2. You may not rely on electronically transmitted advice or opinion unless it is subsequently confirmed by fax or letter signed by a partner or authorised signatory of us.
8. Fees, expenses and payment terms
1. You are responsible to pay for the services under the agreed fee and payment terms.
2. Out-of-pocket expenses incurred in connection with the engagement will be charged to you.
3. If we are required (pursuant to any order, subpoena, directive or other legal or regulatory process) to produce documents and/or information, answer enquiries, attend court or meetings or deal with any similar requests in relation to the Services for, or by, any judicial, regulatory, administrative or similar body or entity (including without limitation, any foreign regulator or similar), you shall reimburse us at standard billing rates for our professional time and expenses, including reasonable legal fees, incurred in dealing with those matters.
9. Problem resolution
1. If at any time you would like to discuss with us how the Services can be improved or if you have a complaint about them, you are invited to telephone the partner or director, as the case may be, identified in the Engagement Letter. We will investigate any complaint promptly and do what we can to resolve the difficulties.
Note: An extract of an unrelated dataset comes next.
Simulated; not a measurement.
{"material": "Hf0.5Zr0.5O2 with La on 3.12% of the cation sites, Al on 3.12% of the cation sites and compensating vacancies on 1.56% of the O sites, stress-free", "series": ["Fluorite oxides with 1 La on cation sites, 1 Al on cation sites and 1 anion vacancy, in a cell of 32 formula units, stress-free: the host changes", "Hf0.5Zr0.5O2 with 1 La on cation sites, 1 X on cation sites and 1 anion vacancy, in a cell of 32 formula units, stress-free: the element X changes", "Hf0.5Zr0.5O2 with n La on cation sites, n Al on cation sites and n anion vacancies, in a cell of 32 formula units, stress-free: the number n changes"], "method": "Plane-wave PAW DFT in our DFT code, with static nuclei, in a neutral periodic cell of 32 formula units, Hf15Zr15LaAlO63. Structures were searched with the learned potential PET-MAD, which also proposed the steps, and relaxed on r²SCAN+rVV10's forces at the k-point (¼, ¼, ¼). Values in r²SCAN, PBEsol and LDA are each relaxed again in that functional, on its own lattice, and HSE06's are single points on the r²SCAN+rVV10 structures. Energies, gaps and charges are taken on four k-points that include Γ, after a search for lower electronic states, which also tries spin in the main method, and in the others if the gap is narrow. A gap is between the last filled and the first empty level there, a defect's included. The smooth cutoff is centred at 570 eV, or 510 eV in HSE06. The cell's edges are free and its angles held, but for the monoclinic phase's own. The polar phase's long axis is a, its polar and spacer layers alternate along b, and its polar axis is c. Space groups are those of the pure oxides. Each phase was tested for a plateau by relaxing its atoms further, towards 0.001 eV/Å, and then its cell if they moved, and any fall of over 0.5 meV per formula unit was kept. The cations are in one fixed quasi-random arrangement. Coordinations are Hoppe's effective ones, with their weighted bond lengths. PET-MAD tried each compensating vacancy or guest anion on each site in turn, separately in each stress-free phase. The search for the tetragonal phase leans against forms in which Hf and Zr lose their eighth bond, and of two searches for a sevenfold phase, one that keeps it whole is preferred to one that half collapses. Two cells' levels are lined up by the mean electrostatic potential at their O atoms. There is no vibrational, surface or interface energy.", "known_errors": ["The checks against measurements give mean differences, for r²SCAN+rVV10 unless another method is named. Our marks were set beforehand. A value's is in brackets, and changes between compositions or stresses have to be within 50% of their size, with 80% going the right way.", "The polar phase's lattice constants, against measured ones of HfO2 with Ce, Y or Zr and of ZrO2: 0.6% off on 16 values (mark 1%). This met our marks.", "The HSE06 gap, against a film of Hf0.5Zr0.5O2: 6% too high on 1 value (mark 10%). This met our marks.", "The tetragonal phase's energy over the monoclinic's at 0 K, against the heats of that change in hot HfO2 and ZrO2: 28% too high on 2 values (mark 30%); the change is 98% off. This missed our marks.", "Whether the dopants with which one lab found a high remanent polarisation (Y, La, Sr, Ba, Nd, Sm and Er) favour polar over monoclinic HfO2, at 6.25%, more than those with a low one (Al, Ga, In, Mg, Co and Ni): 42 of 42 pairs go the right way. This met our marks. The order within either group wasn't tested.", "Which way HfO2's phases move with more Y, Sr, Ba, Mg or Ce, against experiment: 5 of 6 go the right way. This met our marks. The wrong one is Mg's.", "Other dopants weren't checked, nor the effects of vacancies or strain.", "VASP's r²SCAN+rVV10 differs by 6% on 23 energies (of 36 meV per formula unit on average).", "In undoped crystals, on 33 energies (of 47 meV per formula unit on average), the differences from the RPA are 6% for r²SCAN+rVV10, 33% for r²SCAN, 13% for PBEsol, 35% for LDA and 50% for HSE06.", "A doped cell's stress-free phases are searched twice, the second time harder. In 49 random cases, whole runs with one of those searches each ended over 2 meV per formula unit apart in 21 of 218 phases, and their energies between phases differed by 5.4% on average, and 40 meV per formula unit at most (and 6 more had a value in only one of the two runs). So a lower form may remain.", "Another quasi-random arrangement of the dopants changed 84 energies between phases by 24% on average, and 28 meV per formula unit at most."], "doubts": ["Some of these results are doubtful; see the notes after them."], "energy_over_the_polar_phase_meV_per_formula_unit": {"monoclinic (P2₁/c)": {"r²SCAN+rVV10": -20.9, "r²SCAN": -38.4, "PBEsol": -38.5, "LDA": -25.0, "HSE06": -50.8, "methods_agree_on_the_sign": "yes"}, "antipolar orthorhombic (Pbca)": {"r²SCAN+rVV10": -18.1, "r²SCAN": -14.2, "PBEsol": -16.0, "LDA": -18.5, "HSE06": -12.2, "methods_agree_on_the_sign": "yes"}, "tetragonal (P4₂/nmc)": {"r²SCAN+rVV10": 4.3, "r²SCAN": 6.5, "PBEsol": 1.8, "LDA": -6.1, "HSE06": 0.2, "methods_agree_on_the_sign": "no"}}, "lowest_of_these": {"r²SCAN+rVV10": "monoclinic", "r²SCAN": "monoclinic", "PBEsol": "monoclinic", "LDA": "monoclinic", "HSE06": "monoclinic"}, "r²SCAN+rVV10_over_the_polar_phase_in_two_other_quasi_random_arrangements_searched_once_meV_per_formula_unit": [{"monoclinic": -8.4, "antipolar": -15.9, "tetragonal": 21.7}, {"monoclinic": -28.2, "antipolar": -13.6, "tetragonal": -2.2}], "changes": {"from": "Hf0.5Zr0.5O2, stress-free", "the monoclinic (P2₁/c) phase's energy over the polar phase's, in meV per formula unit": {"r²SCAN+rVV10": 18.0, "r²SCAN": 17.3, "PBEsol": 17.9, "LDA": 19.2, "HSE06": 14.8, "methods_agree_on_the_sign": "yes"}, "the antipolar orthorhombic (Pbca) phase's energy over the polar phase's, in meV per formula unit": {"r²SCAN+rVV10": -1.3, "r²SCAN": -1.2, "PBEsol": -2.0, "LDA": -2.6, "HSE06": -1.7, "methods_agree_on_the_sign": "too close to tell"}, "the tetragonal (P4₂/nmc) phase's energy over the polar phase's, in meV per formula unit": {"r²SCAN+rVV10": -49.6, "r²SCAN": -49.9, "PBEsol": -48.7, "LDA": -45.3, "HSE06": -54.0, "methods_agree_on_the_sign": "yes"}, "the polar phase's gap, in eV": {"r²SCAN+rVV10": -0.59, "r²SCAN": -0.58, "PBEsol": -0.52, "LDA": -0.55, "HSE06": -0.65, "methods_agree_on_the_sign": "yes"}, "the polar phase's last filled and first empty levels, in eV": {"HSE06": [0.04, -0.61]}}, "phases": {"polar orthorhombic (Pca2₁)": {"search": "PET-MAD relaxed 91 starts, of which 91 kept this phase, and r²SCAN+rVV10 refined 12.", "r²SCAN+rVV10": {"a_b_c_A": [5.25, 5.027, 5.081], "volume_per_cation_site_A3": 33.52, "by_element": {"La": {"coordination": 6.4, "bond_A": 2.414, "bader_charge_e": 2.12}, "Hf": {"coordination": 6.7, "bond_A": 2.128, "bader_charge_e": 2.73}, "Zr": {"coordination": 6.7, "bond_A": 2.143, "bader_charge_e": 2.69}, "Al": {"coordination": 4.7, "bond_A": 1.903, "bader_charge_e": 2.59}, "O": {"coordination": 3.3, "bond_A": 2.128, "bader_charge_e": -1.36}}, "mean_anion_shifts_from_fluorite_A": {"tetragonal_along_a": 0.34, "polar_along_c": 0.277, "antipolar_along_c": 0.308}, "rms_shift_from_the_pure_phase_A": 0.16}, "r²SCAN": {"a_b_c_A": [5.265, 5.041, 5.098]}, "PBEsol": {"a_b_c_A": [5.241, 5.024, 5.075]}, "LDA": {"a_b_c_A": [5.197, 4.985, 5.03]}, "gap_eV": {"r²SCAN+rVV10": 3.99, "r²SCAN": 4.0, "PBEsol": 3.51, "LDA": 3.5, "HSE06": 5.07}, "lowest_sites_found": [{"what": "anion vacancy", "bonded_sites": ["Hf", "La", "Zr"], "nearest_dopant_A": 2.0}]}, "monoclinic (P2₁/c)": {"search": "PET-MAD relaxed 91 starts, of which 91 kept this phase, and r²SCAN+rVV10 refined 16.", "r²SCAN+rVV10": {"a_b_c_A": [5.298, 5.117, 5.188], "angles_deg": [90.0, 90.0, 98.8], "volume_per_cation_site_A3": 34.76, "by_element": {"La": {"coordination": 5.9, "bond_A": 2.367, "bader_charge_e": 2.13}, "Hf": {"coordination": 6.6, "bond_A": 2.121, "bader_charge_e": 2.72}, "Zr": {"coordination": 6.6, "bond_A": 2.137, "bader_charge_e": 2.68}, "Al": {"coordination": 5.5, "bond_A": 1.963, "bader_charge_e": 2.6}, "O": {"coordination": 3.4, "bond_A": 2.128, "bader_charge_e": -1.36}}}, "r²SCAN": {"a_b_c_A": [5.327, 5.138, 5.189], "angles_deg": [90.0, 90.0, 98.9]}, "PBEsol": {"a_b_c_A": [5.298, 5.117, 5.18], "angles_deg": [90.0, 90.0, 99.1]}, "LDA": {"a_b_c_A": [5.242, 5.072, 5.147], "angles_deg": [90.0, 90.0, 99.0]}, "gap_eV": {"r²SCAN+rVV10": 3.92, "r²SCAN": 3.99, "PBEsol": 3.46, "LDA": 3.41, "HSE06": 4.97}, "last_filled_and_first_empty_levels'_shifts_from_the_polar_phase_eV": {"HSE06": [0.05, -0.05]}, "lowest_sites_found": [{"what": "anion vacancy", "bonded_sites": ["Hf", "La", "Zr"], "nearest_dopant_A": 2.1}]}, "antipolar orthorhombic (Pbca)": {"search": "PET-MAD relaxed 91 starts, of which 91 kept this phase, and r²SCAN+rVV10 refined 6.", "r²SCAN+rVV10": {"a_b_c_A": [5.233, 5.012, 5.074], "volume_per_cation_site_A3": 33.27, "by_element": {"La": {"coordination": 6.5, "bond_A": 2.428, "bader_charge_e": 2.13}, "Hf": {"coordination": 6.7, "bond_A": 2.126, "bader_charge_e": 2.72}, "Zr": {"coordination": 6.8, "bond_A": 2.148, "bader_charge_e": 2.69}, "Al": {"coordination": 5.6, "bond_A": 1.964, "bader_charge_e": 2.59}, "O": {"coordination": 3.4, "bond_A": 2.131, "bader_charge_e": -1.36}}}, "r²SCAN": {"a_b_c_A": [5.244, 5.026, 5.088]}, "PBEsol": {"a_b_c_A": [5.227, 5.007, 5.067]}, "LDA": {"a_b_c_A": [5.187, 4.967, 5.024]}, "gap_eV": {"r²SCAN+rVV10": 4.23, "r²SCAN": 4.25, "PBEsol": 3.74, "LDA": 3.74, "HSE06": 5.33}, "last_filled_and_first_empty_levels'_shifts_from_the_polar_phase_eV": {"HSE06": [-0.05, 0.21]}, "lowest_sites_found": [{"what": "anion vacancy", "bonded_sites": ["Hf", "Hf", "La"], "nearest_dopant_A": 2.0}]}, "tetragonal (P4₂/nmc)": {"search": "PET-MAD relaxed 99 starts, of which 99 kept this phase, and r²SCAN+rVV10 refined 18.", "r²SCAN+rVV10": {"a_b_c_A": [5.13, 5.105, 5.089], "volume_per_cation_site_A3": 33.31, "by_element": {"La": {"coordination": 8.9, "bond_A": 2.517, "bader_charge_e": 2.17}, "Hf": {"coordination": 6.8, "bond_A": 2.143, "bader_charge_e": 2.74}, "Zr": {"coordination": 6.5, "bond_A": 2.139, "bader_charge_e": 2.69}, "Al": {"coordination": 4.2, "bond_A": 1.841, "bader_charge_e": 2.59}, "O": {"coordination": 3.3, "bond_A": 2.132, "bader_charge_e": -1.37}}, "rms_shift_from_the_pure_phase_A": 0.38, "share_of_Hf_and_Zr_with_eight_bonds_of_those_that_vacancies_allow": 0.57}, "r²SCAN": {"a_b_c_A": [5.143, 5.122, 5.101]}, "PBEsol": {"a_b_c_A": [5.118, 5.103, 5.083]}, "LDA": {"a_b_c_A": [5.072, 5.055, 5.04]}, "gap_eV": {"r²SCAN+rVV10": 4.5, "r²SCAN": 4.45, "PBEsol": 3.92, "LDA": 4.01, "HSE06": 5.66}, "last_filled_and_first_empty_levels'_shifts_from_the_polar_phase_eV": {"HSE06": [-0.06, 0.54]}, "lowest_sites_found": [{"what": "anion vacancy", "bonded_sites": ["Hf", "Hf", "Hf", "La"], "nearest_dopant_A": 2.4}]}, "non-polar orthorhombic (Pbcn)": {"search": "PET-MAD relaxed 123 starts, of which 105 kept this phase, and r²SCAN+rVV10 refined 8.", "not_found": "In r²SCAN+rVV10 it relaxed to a structure nearer to the polar phase. It ended 0.16 Å rms from the pure polar phase, with 0 atoms over 0.7 Å from its sites, and 8% of the way to another variant of it. That end lies at +0.0 meV per formula unit from the polar phase."}}, "r²SCAN+rVV10_structure_of_the_polar_phase": {"cell_A": [[10.5, 0.0, 0.0], [0.0, 10.054, 0.0], [0.0, 0.0, 10.162]], "fractional_positions": {"La": "0.0037 0.9862 0.0040", "Hf": "0.0190 0.0109 0.4971; 0.9863 0.2441 0.7506; 0.0182 0.5077 0.4924; 0.9852 0.7401 0.2552; 0.2686 0.2380 0.5035; 0.2708 0.7383 0.4906; 0.4805 0.2481 0.2516; 0.4844 0.2418 0.7509; 0.5096 0.5098 0.9999; 0.5170 0.5080 0.4983; 0.4786 0.7379 0.2471; 0.7362 0.0136 0.7459; 0.7671 0.2485 0.9995; 0.7686 0.2409 0.4991; 0.7479 0.7362 0.0090", "Zr": "0.9906 0.2496 0.2484; 0.0207 0.5211 0.0044; 0.9894 0.7342 0.7258; 0.2349 0.0121 0.2550; 0.2370 0.0101 0.7504; 0.2625 0.2470 0.0017; 0.2343 0.5091 0.7445; 0.2693 0.7398 0.9977; 0.5160 0.0136 0.0010; 0.5187 0.0098 0.4971; 0.4840 0.7428 0.7458; 0.7360 0.0163 0.2450; 0.7329 0.5081 0.2516; 0.7344 0.5076 0.7520; 0.7634 0.7434 0.5017", "Al": "0.2341 0.4854 0.2829", "O": "0.1347 0.1495 0.1293; 0.1212 0.1518 0.3793; 0.1330 0.1445 0.6245; 0.1224 0.1585 0.8725; 0.0791 0.4308 0.1884; 0.1866 0.4086 0.4383; 0.0655 0.4136 0.6765; 0.1857 0.4212 0.9338; 0.1027 0.6940 0.0998; 0.1273 0.6358 0.3585; 0.1331 0.6460 0.6100; 0.1174 0.6485 0.8606; 0.0624 0.9233 0.2276; 0.1910 0.9153 0.4481; 0.0599 0.9169 0.6964; 0.1969 0.9107 0.9279; 0.3855 0.1124 0.1259; 0.3706 0.1054 0.3774; 0.3866 0.1054 0.6260; 0.3685 0.1088 0.8760; 0.3159 0.3501 0.1951; 0.4371 0.3364 0.4378; 0.3163 0.3372 0.6844; 0.4346 0.3406 0.9316; 0.3829 0.6130 0.1166; 0.3656 0.5937 0.3645; 0.3825 0.6050 0.6173; 0.3685 0.6053 0.8682; 0.3178 0.8446 0.1810; 0.4368 0.8360 0.4279; 0.3164 0.8374 0.6780; 0.4440 0.8424 0.9276; 0.6330 0.1504 0.1233; 0.6202 0.1474 0.3724; 0.6340 0.1479 0.6228; 0.6167 0.1452 0.8737; 0.5669 0.4111 0.1794; 0.6846 0.4105 0.4327; 0.5667 0.4132 0.6842; 0.6848 0.4183 0.9339; 0.6259 0.6442 0.1292; 0.6148 0.6462 0.3761; 0.6337 0.6438 0.6268; 0.6139 0.6457 0.8776; 0.5745 0.9055 0.1749; 0.6888 0.9121 0.4254; 0.5709 0.9115 0.6772; 0.7079 0.9144 0.9287; 0.8775 0.1220 0.1282; 0.8723 0.1053 0.3746; 0.8853 0.1065 0.6225; 0.8609 0.1218 0.8679; 0.8230 0.3483 0.1784; 0.9336 0.3416 0.4290; 0.8149 0.3403 0.6785; 0.9305 0.3583 0.9241; 0.8714 0.6064 0.1260; 0.8683 0.6087 0.3749; 0.8817 0.5974 0.6217; 0.8728 0.6495 0.8785; 0.8335 0.8525 0.1591; 0.9411 0.8313 0.4479; 0.8181 0.8412 0.6832"}}, "notes_on_the_results": {"doubts": ["The cell that is listed as tetragonal is so only on average. It has distorted with the cell's own period, and only 57% of the Hf and Zr that could have eight bonds keep them. An undistorted tetragonal phase would lie higher."]}, "run_times": ["one phase's search with PET-MAD, and its r²SCAN+rVV10 relaxations in our DFT code, 20 runs (95 atoms): 355 to 2,143 s each on 8 vCPUs (AMD EPYC, Intel Xeon).", "tighter r²SCAN+rVV10 relaxations of the phases in our DFT code, 12 runs (95 atoms): 56 to 267 s each on 8 vCPUs (AMD EPYC, Intel Xeon).", "r²SCAN+rVV10 single points in our DFT code, with a search for lower electronic states and Bader charges (95 atoms): 1,773 s on 8 vCPUs (AMD EPYC).", "the phases, bands and saddle relaxed again in r²SCAN, in our DFT code, with steps from PET-MAD (95 atoms): 6,996 s on 8 vCPUs (Intel Xeon).", "tighter r²SCAN relaxations of the phases in our DFT code (95 atoms): 292 s on 8 vCPUs (Intel Xeon).", "r²SCAN single points in our DFT code, with a search for lower electronic states (95 atoms): 933 s on 8 vCPUs (Intel Xeon).", "the phases, bands and saddle relaxed again in PBEsol, in our DFT code, with steps from PET-MAD (95 atoms): 2,916 s on 8 vCPUs (Intel Xeon).", "tighter PBEsol relaxations of the phases in our DFT code (95 atoms): 236 s on 8 vCPUs (Intel Xeon).", "PBEsol single points in our DFT code, with a search for lower electronic states (95 atoms): 155 s on 8 vCPUs (Intel Xeon).", "the phases, bands and saddle relaxed again in LDA, in our DFT code, with steps from PET-MAD (95 atoms): 4,561 s on 8 vCPUs (Intel Xeon).", "tighter LDA relaxations of the phases in our DFT code (95 atoms): 183 s on 8 vCPUs (Intel Xeon).", "LDA single points in our DFT code, with a search for lower electronic states (95 atoms): 336 s on 8 vCPUs (Intel Xeon).", "HSE06 single points in our DFT code, with a search for lower electronic states (95 atoms): 2,666 s on 16 vCPUs (AMD EPYC).", "r²SCAN+rVV10 single points in our DFT code, with a search for lower electronic states, 3 runs (95 atoms): 189 to 478 s each on 8 vCPUs (Intel Xeon)."]}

The preferred channel for any problem resolution is to email firstname.lastname@example.org so as it can be properly documented and resolved.
2. If the problem cannot be resolved, the parties agree to enter into mediation, or some other form of alternative dispute resolution, before commencing legal proceedings.
3. In the event of a dispute, or where fees remain unpaid beyond the due date, we reserve the right to suspend provision of the Services until such time as the dispute is resolved or the fees are paid. Suspension of the Services will not affect your obligation to pay us for Services rendered to the date of suspension.
10. Termination of Agreement
1. Each of us may terminate this Agreement if: the other commits any material or persistent breach of its obligations under this Agreement (which, in the case of a breach capable of remedy, shall not have been remedied within 14 days of receipt by the party in breach of a notice identifying the breach and requiring its remedy); or the other becomes insolvent; or the Services are suspended under clause 9.3 for more than 10 normal working days.
2. Termination must be effected by written notice served on the other.
3. Termination under this clause shall be without prejudice to any rights that may have accrued for either of us before termination and all sums due to us shall become payable in full when termination takes effect.
11. Limitation of liability
1. We set out, and you accept, the limitations which apply to our liability to you should you have reason to make a claim against us. The limitations and exclusions are accepted by both of us to be fair and reasonable, given the duties we are undertaking, the sums to which we are entitled and the availability (and cost) of insurance.
1. You agree to indemnify and hold harmless to us against any and all losses, claims, costs, expenses, actions, demands, damages, liabilities or any other proceedings, whatsoever incurred by us in respect of any claim by a third party arising from or connected to any breach by you of your obligations under this Agreement.
2. We shall not be liable for any losses, claims, expenses, actions, demands, damages, liabilities or any other proceedings arising out of reliance on any information provided by you or any of your representatives, which is false, misleading or incomplete. You agree to indemnify and hold harmless to us from any such liabilities we may have to you or any third party as a result of reliance by us on any information provided by you or any of your representatives, which is false, misleading or incomplete.